Traffic Engineering With Traditional IP Routing Protocols — Fortz, Rexford & Thorup (2002) https://www.cs.princeton.edu/~jrex/teaching/spring2005/reading/fortz02.pdf

Conventional wisdom holds that traditional shortest-path protocols like OSPF/IS-IS are too inflexible for traffic engineering. This paper challenges that assumption, showing that carefully tuned link weights alone can achieve near-optimal routing performance — approaching the results of schemes with full path-selection flexibility. The framework follows three steps: Measure network topology and traffic demands, Model how IGP configurations translate to traffic flows, and Control by applying optimized link weights externally without modifying the routers themselves.

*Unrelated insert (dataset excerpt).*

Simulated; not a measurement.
{"formula": "Ba4OF6", "space_group": "P4_2/nmc", "property": "phonon spectrum", "method": {"name": "harmonic phonons by finite displacements in r²SCAN", "program": "The DFT code for the forces and phonopy 4.13 for the interpolation, with our own scripts for the force constants and sums", "known_error": "In our tests of r²SCAN on insulators without moments, the highest optical frequency at Γ, without any longitudinal shift, was typically 1.3% from the measured one (91 crystals) and the entropy at 298 K 1.2% (62), with nine in ten within about 6 and 4%, but one soft polar mode was 30% too low."}, "notes": ["The force constants are from frozen waves at 6 distinct wavevectors, on a superlattice that is at least 12 Å across.", "The LO–TO splitting is from Born charges and ε∞ found by perturbation theory with r²SCAN.", "The optical frequencies at Γ are without the shift of the longitudinal modes.", "The sums over the modes are given whether or not the crystal survives to each temperature, and leave out anharmonicity and thermal expansion.", "An instability between the calculated wavevectors could be missed, as could a weak one to a uniform strain.", "The Debye temperature is that of a Debye spectrum with the same mean frequency, and can lie far from the usual one, which rests on the sound waves.", "The dispersion's lines are in the reciprocal axes of the conventional cell, and run from Γ up to the wave that doubles the primitive cell. A point with * is interpolated, which is least sure for the lowest branches, and can make a real mode imaginary. At ζ = 0 the longitudinal modes have their shift for that direction.", "The remaining notes are on the crystal's structure and ground state.", "The gap of a halide in r²SCAN is typically 25 to 35% too narrow, by our tests."], "caution": "The crystal's structure or ground state is in some doubt; see the notes after the results.", "values": {"has_imaginary_modes": false, "highest_frequency_cm-1": 401, "optical_frequencies_at_gamma_cm-1": [63, 64, 64, 65, 80, 80, 84, 85, 89, 95, 95, 102, 102, 105, 121, 123, 123, 124, 145, 156, 157, 157, 159, 163, 164, 164, 164, 169, 171, 171, 173, 175, 176, 176, 179, 190, 200, 200, 203, 203, 214, 217, 219, 219, 224, 224, 233, 235, 235, 239, 242, 244, 246, 246, 250, 250, 297, 317, 335, 356, 356, 364, 364], "highest_longitudinal_frequency_at_gamma_cm-1": 401, "frequencies_at_zone_boundary_cm-1": {"X": [36, 36, 44, 44, 73, 73, 75, 75, 81, 81, 84, 84, 92, 92, 101, 101, 112, 112, 131, 131, 133, 133, 149, 149, 156, 156, 159, 159, 168, 168, 173, 173, 173, 173, 177, 177, 177, 177, 200, 200, 203, 203, 205, 205, 220, 220, 223, 223, 231, 231, 240, 240, 241, 241, 246, 246, 246, 246, 312, 312, 321, 321, 360, 360, 388, 388], "Z": [49, 49, 57, 57, 58, 58, 59, 59, 62, 62, 71, 71, 101, 101, 101, 101, 120, 120, 123, 123, 142, 142, 152, 152, 164, 164, 164, 164, 167, 167, 171, 171, 178, 178, 181, 181, 182, 182, 203, 203, 210, 210, 217, 217, 223, 223, 226, 226, 228, 228, 229, 229, 229, 229, 247, 247, 251, 251, 299, 299, 347, 347, 355, 355, 355, 355], "R": [52, 52, 59, 59, 65, 65, 65, 65, 75, 75, 77, 77, 93, 93, 99, 99, 118, 118, 127, 127, 136, 136, 144, 144, 161, 161, 170, 170, 174, 174, 174, 174, 180, 180, 181, 181, 187, 187, 188, 188, 210, 210, 211, 211, 219, 219, 221, 221, 224, 224, 239, 239, 241, 241, 245, 245, 247, 247, 311, 311, 330, 330, 351, 351, 367, 367], "M": [53, 53, 56, 56, 60, 60, 62, 62, 93, 93, 96, 96, 97, 97, 103, 103, 107, 107, 129, 129, 131, 131, 140, 140, 153, 153, 154, 154, 163, 163, 172, 172, 177, 177, 180, 180, 188, 188, 192, 192, 200, 200, 203, 203, 218, 218, 221, 221, 229, 229, 243, 243, 243, 243, 248, 248, 251, 251, 316, 316, 324, 324, 347, 347, 399, 399], "A": [62, 62, 63, 63, 63, 63, 63, 63, 82, 82, 90, 90, 96, 96, 96, 96, 121, 121, 129, 129, 129, 129, 129, 129, 161, 161, 172, 172, 175, 175, 175, 175, 180, 180, 184, 184, 186, 186, 186, 186, 206, 206, 212, 212, 219, 219, 226, 226, 226, 226, 239, 239, 239, 239, 241, 241, 247, 247, 311, 311, 328, 328, 362, 362, 362, 362]}, "dispersion_cm-1": {"(ζ, 0, 0)": {"ζ = 0": [0, 0, 0, 63, 64, 64, 65, 80, 80, 84, 85, 89, 95, 95, 102, 102, 105, 121, 123, 123, 124, 145, 156, 157, 159, 160, 163, 164, 164, 164, 169, 171, 171, 173, 175, 176, 179, 188, 190, 200, 203, 203, 214, 217, 218, 219, 224, 224, 232, 233, 235, 235, 239, 242, 244, 246, 250, 250, 297, 317, 320, 335, 356, 364, 364, 401], "ζ = 1/4*": [19, 21, 40, 51, 67, 68, 71, 73, 78, 85, 88, 89, 93, 97, 99, 102, 106, 120, 122, 125, 129, 140, 153, 157, 157, 158, 160, 161, 165, 167, 170, 171, 173, 174, 174, 176, 177, 185, 191, 202, 203, 203, 210, 215, 218, 219, 222, 223, 225, 235, 237, 241, 241, 242, 245, 245, 248, 248, 302, 316, 318, 331, 357, 363, 373, 398], "ζ = 1/2": [36, 36, 44, 44, 73, 73, 75, 75, 81, 81, 84, 84, 92, 92, 101, 101, 112, 112, 131, 131, 133, 133, 149, 149, 156, 156, 159, 159, 168, 168, 173, 173, 173, 173, 177, 177, 177, 177, 200, 200, 203, 203, 205, 205, 220, 220, 223, 223, 231, 231, 240, 240, 241, 241, 246, 246, 246, 246, 312, 312, 321, 321, 360, 360, 388, 388]}, "(ζ, ζ, 0)": {"ζ = 0": [0, 0, 0, 63, 64, 64, 65, 80, 80, 84, 85, 89, 95, 95, 102, 102, 105, 121, 123, 123, 124, 145, 156, 157, 159, 160, 163, 164, 164, 164, 169, 171, 171, 173, 175, 176, 179, 188, 190, 200, 203, 203, 214, 217, 218, 219, 224, 224, 232, 233, 235, 235, 239, 242, 244, 246, 250, 250, 297, 317, 320, 335, 356, 364, 364, 401], "ζ = 1/4*": [28, 30, 55, 56, 60, 66, 71, 78, 79, 79, 86, 90, 92, 95, 102, 110, 115, 115, 122, 122, 131, 135, 151, 154, 155, 156, 158, 158, 165, 167, 172, 173, 174, 175, 176, 176, 177, 187, 189, 200, 203, 203, 207, 208, 218, 219, 223, 223, 228, 231, 232, 242, 243, 245, 246, 248, 249, 252, 307, 315, 322, 326, 351, 358, 382, 400], "ζ = 1/2": [53, 53, 56, 56, 60, 60, 62, 62, 93, 93, 96, 96, 97, 97, 103, 103, 107, 107, 129, 129, 131, 131, 140, 140, 153, 153, 154, 154, 163, 163, 172, 172, 177, 177, 180, 180, 188, 188, 192, 192, 200, 200, 203, 203, 218, 218, 221, 221, 229, 229, 243, 243, 243, 243, 248, 248, 251, 251, 316, 316, 324, 324, 347, 347, 399, 399]}, "(0, 0, ζ)": {"ζ = 0": [0, 0, 0, 63, 64, 64, 65, 80, 80, 84, 85, 89, 95, 95, 102, 102, 105, 121, 123, 123, 124, 145, 156, 157, 157, 159, 164, 164, 164, 169, 171, 171, 173, 174, 175, 176, 176, 179, 190, 200, 200, 203, 214, 217, 219, 219, 222, 224, 224, 233, 235, 235, 239, 244, 246, 246, 250, 250, 297, 311, 335, 356, 356, 364, 364, 370], "ζ = 1/4*": [29, 29, 53, 61, 61, 62, 62, 69, 69, 70, 78, 86, 86, 97, 99, 99, 103, 129, 130, 134, 134, 139, 149, 159, 161, 162, 162, 166, 166, 167, 170, 170, 171, 174, 179, 179, 180, 190, 195, 203, 203, 205, 211, 217, 219, 219, 224, 225, 225, 228, 233, 233, 235, 242, 247, 247, 249, 249, 297, 306, 342, 352, 352, 359, 359, 366], "ζ = 1/2": [49, 49, 57, 57, 58, 58, 59, 59, 62, 62, 71, 71, 101, 101, 101, 101, 120, 120, 123, 123, 142, 142, 152, 152, 164, 164, 164, 164, 167, 167, 171, 171, 178, 178, 181, 181, 182, 182, 203, 203, 210, 210, 217, 217, 223, 223, 226, 226, 228, 228, 229, 229, 229, 229, 247, 247, 251, 251, 299, 299, 347, 347, 355, 355, 355, 355]}}, "density_of_states": {"bin_width_cm-1": 20, "percent_of_modes": [0, 1, 4, 9, 7, 5, 6, 5, 15, 6, 10, 9, 9, 0, 0, 3, 3, 3, 2, 1]}, "mean_frequency_cm-1": 180, "mean_frequency_by_element_cm-1": {"Ba": 106, "O": 303, "F": 209}, "debye_temperature_of_the_mean_frequency_K": 345, "widest_gap_cm-1": 44, "branch_groups": [{"branches": 58, "range_cm-1": [0, 253], "kinetic_energy_percent": {"F": 56, "Ba": 41}}, {"branches": 8, "range_cm-1": [297, 401], "kinetic_energy_percent": {"O": 48, "F": 47}}], "zero_point_energy_meV_per_atom": 33.4, "vibrational_free_energy_meV_per_atom": {"50 K": 33, "100 K": 29, "200 K": 11, "298 K": -18, "600 K": -150, "1000 K": -383}, "vibrational_entropy_J_per_K_mol_atoms": {"50 K": 3.5, "100 K": 11.0, "200 K": 23.8, "298 K": 32.7, "600 K": 49.5, "1000 K": 62.1}, "isochoric_heat_capacity_J_per_K_mol_atoms": {"50 K": 6.7, "100 K": 14.9, "200 K": 21.3, "298 K": 23.2, "600 K": 24.5, "1000 K": 24.8}, "isochoric_specific_heat_at_298_K_J_per_g_K": 0.375, "mean_on_site_force_constant_N_per_m": {"Ba": 112, "O": 92, "F": 53}, "rms_displacement_along_one_axis_at_298_K_Å": {"Ba": 0.098, "O": 0.109, "F": 0.123}, "rms_displacement_along_one_axis_at_0_K_Å": {"Ba": 0.038, "O": 0.064, "F": 0.069}, "rms_displacement_by_axis_at_298_K_Å": {"Ba": {"c": 0.098, "perpendicular to c": 0.098}, "O": {"c": 0.12, "perpendicular to c": 0.103}, "F": {"c": 0.121, "perpendicular to c": 0.124}}}, "structure": {"origin_choice": 2, "cell": {"a": 8.701, "c": 6.255}, "sites": [["Ba", "8g", 0.25, 0.0037, 0.0441], ["O", "2a", 0.75, 0.25, 0.75], ["F", "4d", 0.25, 0.25, 0.2851], ["F", "8f", 0.5276, 0.4724, 0.25]], "relaxed_in": "r²SCAN", "starting_structure": "a calculated one from the Materials Project"}, "ground_state": {"method": "r²SCAN", "program": "dft", "energy_above_hull_meV_per_atom": 25, "magnetic_order": "none"}, "notes_on_the_results": {"notes": ["The zone's boundary is listed only where a wave doubles the cell. The softest mode there has 84% of its kinetic energy on Ba and 14% on F, and moves the atoms mostly perpendicular to c. Ba moves furthest.", "The remaining notes are on the crystal's structure and ground state.", "Learned potentials relaxed some other structures of this formula and put them higher, and DFT didn't calculate them, so one may still be lower."]}, "run_times": {"this_property": ["r²SCAN single point (22 atoms, 32 k-points): 19 s on 4 vCPUs (AMD EPYC).", "r²SCAN single point, 48 runs: from 8 s (22 atoms, 32 k-points) to 24 s (44 atoms, 16 k-points) on 16 vCPUs, summing to 14 min.", "r²SCAN DFPT permittivity and Born charges with their ground state (22 atoms, 24 k-points, further k-points of its own for the field's response): 76 s on 4 vCPUs (Intel Xeon Platinum 8488C).", "phonopy, phonon spectrum and thermal properties from given force constants (22 atoms): 4 s on 4 vCPUs (Intel Xeon).", "phonopy, phonon density of states from given force constants (22 atoms): 2 s on 4 vCPUs (Intel Xeon).", "phonopy, phonon dispersion from given force constants (22 atoms): 1 s on 4 vCPUs (Intel Xeon).", "Together these used 3.7 vCPU-hours."]}}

Because it works within the existing deployed base of OSPF and IS-IS, this approach avoids equipment upgrades and protocol changes entirely.


OSPF Monitoring: Architecture, Design and Deployment Experience — Shaikh & Greenberg (2004) https://www.cs.princeton.edu/~jrex/teaching/spring2005/reading/shaikh04.pdf

Both traffic engineering and hot-potato routing research depend critically on accurate, real-time visibility into OSPF state. This paper describes the architecture of an OSPF monitoring system deployed in operational ISP and enterprise networks. The system separates into three components: the LSAR, which passively captures LSAs from the network; the LSAG, which performs real-time detection of topology changes, flapping elements, and LSA storms; and OSPFScan, which enables offline post-mortem analysis. The key design principle is that the monitor speaks “just enough” OSPF to receive all LSAs while remaining completely passive — a proven improvement over SNMP-based approaches in both reliability and timeliness.